It could be construed as an insult, but not as a personal insult. It is you who drives the tone of your "debates".
Let's assume for the sake of discussion that you have 50 years of extensive tennis knowledge -- this does not cure your general lack of knowledge of the effects of doping, and your lack of ability to demonstrate that doping causes or can cause the effects you observed.
Skepticism about Nadal from anti-doping experts, from professionals on the tour, and from top WADA officials speak to prevalence and personal faith, but do not bring, nor rely on, knowledge about the effects of doping on performance. This is why you say "they believe Nadal dopes". These expressions of belief carry very little substantive weight.
It is one thing to say that Nadal dopes, but it is quite another to say certain achievements "show doping". What I bring to the conversation is skepticism to your mythical claims like "only doping prolongs careers", and "the defeat of a 33 year old by a 34 year old, on clay, by the best clay player, can only be achieved by doping, therefore Nadal shows doping".

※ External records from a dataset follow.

However they are worded, all statements below give machine-learned estimates of the named method's results, not calculations or measurements. Some random noise has been added.

With ML-predicted r2SCAN+rVV10, the relaxed separation energy per unit area for a layer of Ag(111) on a substrate of Pd2Si(11-21) (Fe2P structure) with nitrogen at a dose of 7.5e14 cm^-2 sandwiched between them (remark: this method has passed no lab check, and failed one on pairs that react) is 1.2 J m⁻².
For the relaxed separation work of the Ru(0001)/HfO2(001) (baddeleyite structure) boundary decorated with 1/3 ML of chlorine (remark: not checked against measurements), ML-predicted r2SCAN yields 0.06 J m⁻².
Modelling B-terminated VB2(0001) (aluminium diboride structure) coated with Al(111), with nitrogen at 0.89 monolayer coverage at the boundary (remark: not checked against measurements) with ML-predicted r2SCAN, one finds that the relaxed separation work (lower of the values for leaving the impurity on the film or on the substrate) is 1.0 J m⁻².
The ML-predicted r2SCAN+rVV10 prediction for the relaxed work of separation (impurity left on the energetically preferred surface) of Pd(111) in contact with MgAl2O4(001) (spinel structure) across an interface containing 5.4e14 sulfur atoms per square centimetre (remark: this method failed a lab check: a work of adhesion's change between two substrates) is 0.64 J m⁻².
Based on ML-predicted r2SCAN+rVV10, the impurity-modified work of separation for RuAl(110) on NbB(111) (CrB structure) with 8.1e14 oxygen atoms per square centimetre trapped beneath the film (remark: this method has passed no lab check, and failed one on pairs that react) is estimated at 2.0 J m⁻².
The ML-predicted r2SCAN result for the work of separation of TiN(001) bonded to VB(111) (CrB structure) with 5.7e14 atoms/cm² of nitrogen in between (remark: not checked against measurements) is 0.8 J m⁻².
For Cr(110) in contact with Na2O(111) (antifluorite structure) across an interface containing oxygen at an areal density of 6.7 nm^-2 (remark: this method failed a lab check: a work of adhesion's change between two substrates), the relaxed interfacial work of separation expected from ML-predicted r2SCAN+rVV10 is 0.6 J m⁻².
At the ML-predicted r2SCAN level, the relaxed work of adhesion for Nb(110) in contact with N-terminated Ta2N(-12-11) (ε-Fe2N structure) across an interface containing 0.62 ML of titanium (remark: not checked against measurements) is 3.3 J m⁻².

Machine-learning estimates, not calculations

P6/mmm YSi2(10-10) on R-3m Sr2NBr(0001) / ML-r²SCAN+rVV10 (remark: this method failed a lab check: work of separation) / work of separation 0.28 J/m²
P63mc MoN(10-10) deposited on R-3m SrCN2(01-12) / ML-r²SCAN+rVV10 (remark: this method failed a lab check: work of separation) / work of separation 1.58 J/m²
Pm-3m YPt3(100) deposited on Cmcm VB(010) / ML-r²SCAN+rVV10 / work of separation 6.19 J/m²
P4/mbm Hf3Ge2(110) on P63/mmc K3P(10-10) / ML-r²SCAN+rVV10 (remark: this method failed a lab check: work of separation) / work of separation 1.51 J/m²
P-3m1 Ba5Nb4O15(0001) deposited on P-3m1 MgCl2(0001) / ML-r²SCAN+rVV10 / work of separation 0.28 J/m²
I4/mmm WSi2(001) deposited on Cmcm ScGe(111) / ML-r²SCAN+rVV10 / work of separation 2.44 J/m²
Fm-3m NaBr(100) deposited on Pmn21 Ag3PS4(100) / ML-r²SCAN+rVV10 / work of separation 0.28 J/m²
Im-3m V(110) deposited on I-42d AgAlTe2(103) / ML-r²SCAN+rVV10 (remark: this method failed a lab check: work of separation) / work of separation 2.37 J/m²
Pa-3 PdAs2(100) on Pm-3m TiRu(100) / ML-r²SCAN+rVV10 / work of separation 3.51 J/m²
F-43m GaP(100) deposited on I4/mmm Sr4As2O(001) / ML-r²SCAN+rVV10 / work of separation 1.2 J/m²
Im-3m Fe(110) deposited on Fddd Ag2SO4(011) / ML-r²SCAN+rVV10 (remark: this method failed a lab check: work of separation) / work of separation 1.47 J/m²
I4/mcm Fe2B(001) on I-42m NiSi3P4(102) / ML-r²SCAN+rVV10 (remark: this method failed a lab check: work of separation) / work of separation 3.05 J/m²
These calculated values have been blurred a little, so none is exact

Calculations on the nearest-neighbour configuration of N occupying one O site and Al on the Hf sublattice in m-HfO2 with approximate HSE06 yield a neutral binding energy of 1.88 eV.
Surrogate-model predictions

BaBr$_{2}$(001) [Pnma]/NaScO$_{2}$(0001) [R-3m] interface | estimated r2SCAN+rVV10 | work of separation: 0.69 J/m²
Fm-3m Th(100) on Cmcm ZrSi2(001) | estimated r2SCAN+rVV10 | work of separation: 2.57 J/m²
AlTi$_{4}$N$_{3}$(0001) [P6$_{3}$/mmc]/SrCN$_{2}$(01-12) [R-3m] interface | estimated r2SCAN+rVV10 (remark: this method failed a lab check: work of separation) | work of separation: 1.27 J/m²
P4/mmm NbRu(101) on Cmcm Pd3S(001) | estimated r2SCAN+rVV10 | work of separation: 3.26 J/m²
NiSi$_{2}$(111) [Fm-3m]/ZnS(0001)B [P6$_{3}$mc] interface | estimated r2SCAN+rVV10 (remark: this method failed a lab check: work of separation) | work of separation: 1.06 J/m²
LiTaO$_{3}$(11-20) [R3c]/Si$_{3}$N$_{4}$(11-20) [P6$_{3}$/m] interface | estimated r2SCAN+rVV10 | work of separation: 2.17 J/m²
CoSn$_{2}$(101) [I4/mcm]/MoP(10-11) [P-6m2] interface | estimated r2SCAN+rVV10 | work of separation: 2.71 J/m²
ScNi$_{2}$(110) [Fd-3m]/In(110) [I4/mmm] interface | estimated r2SCAN+rVV10 | work of separation: 2.82 J/m²
LaPb$_{3}$(100) [Pm-3m]/V$_{3}$Ge(100) [Pm-3n] interface | estimated r2SCAN+rVV10 | work of separation: 2.6 J/m²
TaSi$_{2}$(0001) [P6$_{4}$22]/ScPt(111) [Pm-3m] interface | estimated r2SCAN+rVV10 | work of separation: 3.6 J/m²
LaMg$_{2}$(110) [Fd-3m]/FeSe$_{2}$(101) [Pnnm] interface | estimated r2SCAN+rVV10 (remark: this method failed a lab check: work of separation) | work of separation: 2.13 J/m²
YbHg(110) [Pm-3m]/BaI$_{2}$(100) [Pnma] interface | estimated r2SCAN+rVV10 (remark: this method failed a lab check: work of separation) | work of separation: 0.68 J/m²
R-3m Y2C(0001) on I-42d CuBSe2(110) | estimated r2SCAN+rVV10 (remark: this method failed a lab check: work of separation) | work of separation: 1.9 J/m²
P212121 KAs(001) on P42/mnm MgTa2O6(100) | estimated r2SCAN+rVV10 | work of separation: 0.6 J/m²
P3121 BiPO4(10-10) on P63/mmc MoTe2(0001) | estimated r2SCAN+rVV10 | work of separation: 0.18 J/m²
Pm-3m LaPb3(110) on I23 Bi12GeO20(110) | estimated r2SCAN+rVV10 (remark: this method failed a lab check: work of separation) | work of separation: 1.57 J/m²
Fm-3m Pt(111) on P4/nmm LaCuOS(001) | estimated r2SCAN+rVV10 (remark: this method failed a lab check: work of separation) | work of separation: 1.95 J/m²
ZrS(001) [P4/nmm]/ZrIr$_{3}$(100) [Pm-3m] interface | estimated r2SCAN+rVV10 | work of separation: 2.56 J/m²
NbB(111) covered by AgMg(110) | estimated r2SCAN+rVV10 (remark: this method has passed no lab check, and failed one on pairs that react) | work of separation: 2.62 J/m²
SrO(001) covered by Sc(0001) | estimated r2SCAN+rVV10 (remark: this method failed a lab check: a work of adhesion's change between two substrates) | work of separation: 1.23 J/m²
Ba$_{2}$ZnO$_{3}$(001) [C2/c]/PdSe$_{2}$(001) [Pbca] interface | estimated r2SCAN+rVV10 | work of separation: 0.69 J/m²
graphite-structured C(0001) covered by Be(0001) | estimated r2SCAN+rVV10 (remark: this method failed its lab check) | work of separation: 0.34 J/m²
VTc(100) [Pm-3m]/InBi(001) [P4/nmm] interface | estimated r2SCAN+rVV10 | work of separation: 2.74 J/m²
Pm-3n Nb3Sn(110) on Cmcm TiSi2(021) | estimated r2SCAN+rVV10 | work of separation: 4.36 J/m²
Surrogate-model predictions

Q: What does ML-estimated DFT (r2SCAN) give for Fe interstitial migration in aluminum oxide (Al$_2$O$_3$) [R$\bar{3}$c] (corundum, 1+ charge state)?
A: The migration barrier is 2.74 eV.

Q: What does ML-predicted hybrid DFT (HSE06) give for Be migration by the interstitial mechanism in ZrSiO4 [I41/amd] (zircon-type, charge +2)?
A: The migration barrier is 0.42 eV.

Task: estimate the ML-estimated DFT (r2SCAN) result for F interstitial migration in Ta [Im$\bar{3}$m] (bcc).
Answer: migration barrier 0.74 eV

Task: estimate the surrogate DFT (r2SCAN) result for Mo interstitial migration in tin oxide (SnO$_2$) [P4$_2$/mnm] (rutile, 2+ charge state).
Answer: migration barrier 1.49 eV

Task: estimate the ML-DFT (r2SCAN) result for migration of the Zn$_\text{Mo}$–V$_\text{Mo}$ pair in Mo [Im$\bar{3}$m] (bcc).
Answer: migration barrier 1.49 eV

Task: estimate the ML-estimated hybrid DFT (HSE06) result for N migration by the interstitial mechanism in ZnO [P63mc] (wurtzite, charge +3).
Answer: migration barrier 1.28 eV

Task: estimate the ML-predicted DFT (r2SCAN) result for migration of the Fe$_\text{Ti}$–V$_\text{Ti}$ pair in titanium oxide (TiO$_2$) [P4$_2$/mnm] (rutile, 3- charge state).
Answer: migration barrier 1.83 eV

Task: estimate the estimated hybrid DFT (HSE06) result for S interstitial migration in YOF [R$\bar{3}$m] (rhombohedral, neutral charge state).
Answer: migration barrier 1.12 eV

Q: What does surrogate DFT (r2SCAN) give for Hf migration by the interstitial mechanism in C [Fd-3m] (diamond-cubic, charge +2)?
A: The migration barrier is 2.85 eV.

Task: estimate the ML-predicted DFT (r2SCAN) result for Cr migration by the interstitial mechanism in SiC [P63mc] (4H, charge +2).
Answer: migration barrier 3.12 eV

Q: What does ML-DFT (r2SCAN) give for migration of the C$_\text{As}$–V$_\text{As}$ pair in aluminum arsenide (AlAs) [F$\bar{4}$3m] (zinc-blende, neutral charge state)?
A: The migration barrier is 2.55 eV.

Task: estimate the ML-estimated hybrid DFT (HSE06) result for Zr interstitial migration in BAs [F$\bar{4}$3m] (zinc-blende, neutral charge state).
Answer: migration barrier 2.62 eV

Q: What does ML-hybrid DFT (HSE06) give for Mo interstitial migration in tungsten sulfide (WS$_2$) [P6$_3$/mmc] (bulk 2H, neutral charge state)?
A: The migration barrier is 1.43 eV.

Q: What does surrogate hybrid DFT (HSE06) give for Zr interstitial migration in Si [Fd$\bar{3}$m] (diamond-cubic, 1+ charge state)?
A: The migration barrier is 2.42 eV.

Task: estimate the estimated hybrid DFT (HSE06) result for migration of the I$_\text{O}$–V$_\text{O}$ pair in scandium oxide (Sc$_2$O$_3$) [Ia$\bar{3}$] (bixbyite, 3+ charge state).
Answer: migration barrier 2.28 eV

Task: estimate the ML-estimated hybrid DFT (HSE06) result for Hf interstitial migration in zinc selenide (ZnSe) [F$\bar{4}$3m] (zinc-blende, neutral charge state).
Answer: migration barrier 1.39 eV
Rough figures, taken from calculations and perturbed at random

Within approximate HSE06, Hf-site Ta next to H at an interstitial site in o-hafnium dioxide in Pca2₁ (remark: some electrons of Ta_Hf–H_i(-5) may be the host's own; some electrons of Ta_Hf(-4) may be the host's own) is found to have a binding energy ((Ta_Hf-Hᵢ) (q = -5) formed from Ta_Hf (q = -4) + Hᵢ (q = -1), isolated defects minus complex) of 0.32 eV.
Al-site Be next to Al-site Sc in 2H-aluminium nitride was studied in approximate HSE06, where its binding energy ((Be_Al-Sc_Al) (q = +1) formed from Be_Al (q = 0) + Sc_Al (q = 0) + h⁺, isolated defects minus complex) equals 0.18 eV.
Ga-site Al next to O-site S in β-gallia was studied in approximate HSE06, where its binding energy (neutral pair from neutral constituents, isolated defects minus complex) equals 0.39 eV.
Machine-learning estimates, not calculations

## ZrO2, Sn_int in charge state 0, tetragonal
surrogate HSE06 results
hopping barrier for long-range diffusion: 1.31 eV

## ZnTe (space group F-43m), C atom at an interstitial site in the 0 charge state, zinc-blende
surrogate HSE06 results
kinetic barrier to long-range diffusion: 0.87 eV

## garnet Y3Al5O12, vacancy-assisted S on O sites (with V_O) [0]
ML-HSE06 results
activation energy for migration: 3.77 eV

## TiO2 (space group I41/amd), fluorine migration by the vacancy mechanism, anatase, on O's site, paired with a vacancy of O, charge +1
ML-r2SCAN results
activation energy for migration: 2.22 eV

## ZrSiO4 (space group I41/amd), +2 state of Sn in interstitial configuration, zircon-type
ML-r2SCAN results
migration barrier: 0.59 eV

## LaAlO3 (space group R-3c), Nb(i), q = +3, rhombohedral
ML-estimated r2SCAN results
migration enthalpy: 1.82 eV

## Si (space group Fd-3m), Cd migration by the vacancy mechanism, diamond-cubic, on Si's site, paired with a vacancy of Si, charge 0
estimated r2SCAN results
migration barrier: 1.92 eV

## MgO (space group Fm-3m), Re interstitial, q = +1, rock-salt
ML-HSE06 results
long-range migration barrier: 1.41 eV

## bixbyite In2O3, +2 state of W interstitial
estimated r2SCAN results
rate-limiting migration barrier: 1.76 eV

## zinc-blende AlAs, W_i with charge 0
estimated HSE06 results
migration energy: 1.8 eV

## bcc Nb, S_Nb bound to a nearest-neighbour Nb vacancy
surrogate r2SCAN results
kinetic barrier to long-range diffusion: 1.06 eV

## BeO, mobile interstitial Ti in the +4 charge state, wurtzite
ML-estimated r2SCAN results
hopping barrier for long-range diffusion: 2.42 eV

## 3C-SiC, interstitially diffusing Fe [+1]
estimated r2SCAN results
migration barrier: 2.5 eV

## Cu2O, Mo_int carrying total charge 0, cuprite
ML-estimated r2SCAN results
hopping barrier for long-range diffusion: 0.81 eV

## θ-Al2O3, +3 state of Ru interstitial
ML-predicted r2SCAN results
long-range migration barrier: 1.39 eV

## ZnS, mobile interstitial Pt with charge 0, zinc-blende
surrogate HSE06 results
energy barrier for diffusion (excluding formation): 0.87 eV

To the reader: each result here is what a machine-learned model estimates the named functional would give, not a calculation or measurement. Some random noise has been added.

Checked the surrogate r2SCAN relaxed work of separation (cost per unit area of detaching the film, with the impurity on the more favourable face) for the Ag(001)/Ti2N(101) (anti-rutile structure) interface after the addition of 4.7 B atoms per square nanometre (remark: not checked against measurements) and got 2.19 J/m2.
For one Cl atom in an interstitial position in the interfacial region of amorphous HfO2/Si3Ge(001) (remark: an idealized interface; a learned potential made the glass), surrogate r2SCAN gives the dopant segregation energy (best interface site relative to the semiconductor interior, negative if the interface is preferred) as -4.56 eV.
Surrogate r2SCAN dopant segregation energy for the Sc_i defect at the plane of contact between amorphous La0.9Ga0.1O1.5 and SiGe(001) (remark: an idealized interface; a learned potential made the glass): -5.1 eV.
Note that the surrogate r2SCAN best-site segregation energy (interface minus semiconductor interior) for the amorphous SiO1.22N0.52/Si(001) heterointerface hosting an interstitial Ta atom (remark: an idealized interface; a learned potential made the glass) is about -0.33 eV.
With the surrogate HSE06 functional, the defect-defect binding energy for an interstitial Fe atom paired with the Na-on-B substitution at nearest-neighbour distance in bulk hexagonal BN (remark: all defects neutral) works out to about 7.1 eV.
Modelling the 1NN complex of substitutional Ga with Cr on the C sublattice in diamond with surrogate HSE06, one finds that the association energy (energy released on pairing, with all species neutral) is about 0.72 eV.
Question: For a vacancy decorated with two B and one Al on adjacent substitutional sites in Si, what is the total neutral-cluster binding energy in surrogate HSE06? Answer: about 2.4 eV.
In the surrogate HSE06 description of the nearest-neighbour configuration of the S interstitial and a single Bi atom replacing Cu in cuprite Cu2O, the binding energy (neutral pair relative to its separate neutral parts, positive if bound) is 2.2 eV.
Density functional theory with surrogate HSE06 puts the defect-defect binding energy for the first-neighbour pair formed by Si substituting for W and Sr on the W sublattice in monolayer WSe2 (remark: all defects neutral) at 1.2 eV.
Here the binding energy (separated minus paired, all defects neutral) for a defect pair in bixbyite Y2O3 with interstitial Pd next to W occupying one Y site is given by surrogate HSE06 as 1.6 eV.
This section concerns the W_i defect in the interfacial region of NiGe/Ge(001) (remark: an idealized interface), whose minimum segregation energy (interface minus semiconductor interior, at the most favourable site) in surrogate r2SCAN is -2.6 eV.
Estimated by a model fitted to DFT

Task: estimate the ML-predicted HSE06 result for the Nb_Ca–Si_Ca complex in calcium difluoride (CaF2) (space group No. 225).
Answer: complex binding energy (positive means attraction) for neutral pair from neutral constituents 1.15 eV

Task: estimate the estimated HSE06 result for the Li_i–N_i complex in zinc monoxide (ZnO).
Answer: complex binding energy (positive means attraction) for Li_i^{1+} + N_i^{0} -> (Li_i-N_i)^{1+} 0.39 eV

Calculated results with some random noise added

cubic Sc2O3 [Ia-3], vacancy of O next to a vacancy of O / approximate HSE06 / neutral complex dissociation energy 0.26 eV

Machine-learning estimates, not calculations

## ordered Hf₀.₅Zr₀.₅O₂ (Pc), Zn–Y complex (Zn(Hf)–Y(Hf)), ordered arrangement of the alloy atoms
surrogate HSE06 results
complex binding energy for neutral defects (energy released on pairing): 0.84 eV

If you actually had any fruit to bring to a fruitful debate, you could show this fruit. Instead you avoid the fruitful exchange when prompted to provide more substance, in favor of personal accusations questioning "ability to grasp" or diverging into some tangential obsession with farm animals.
If you want debates to be fruitful, you must stop building scarecrows, and stop insulting those who ask you to provide some fruit.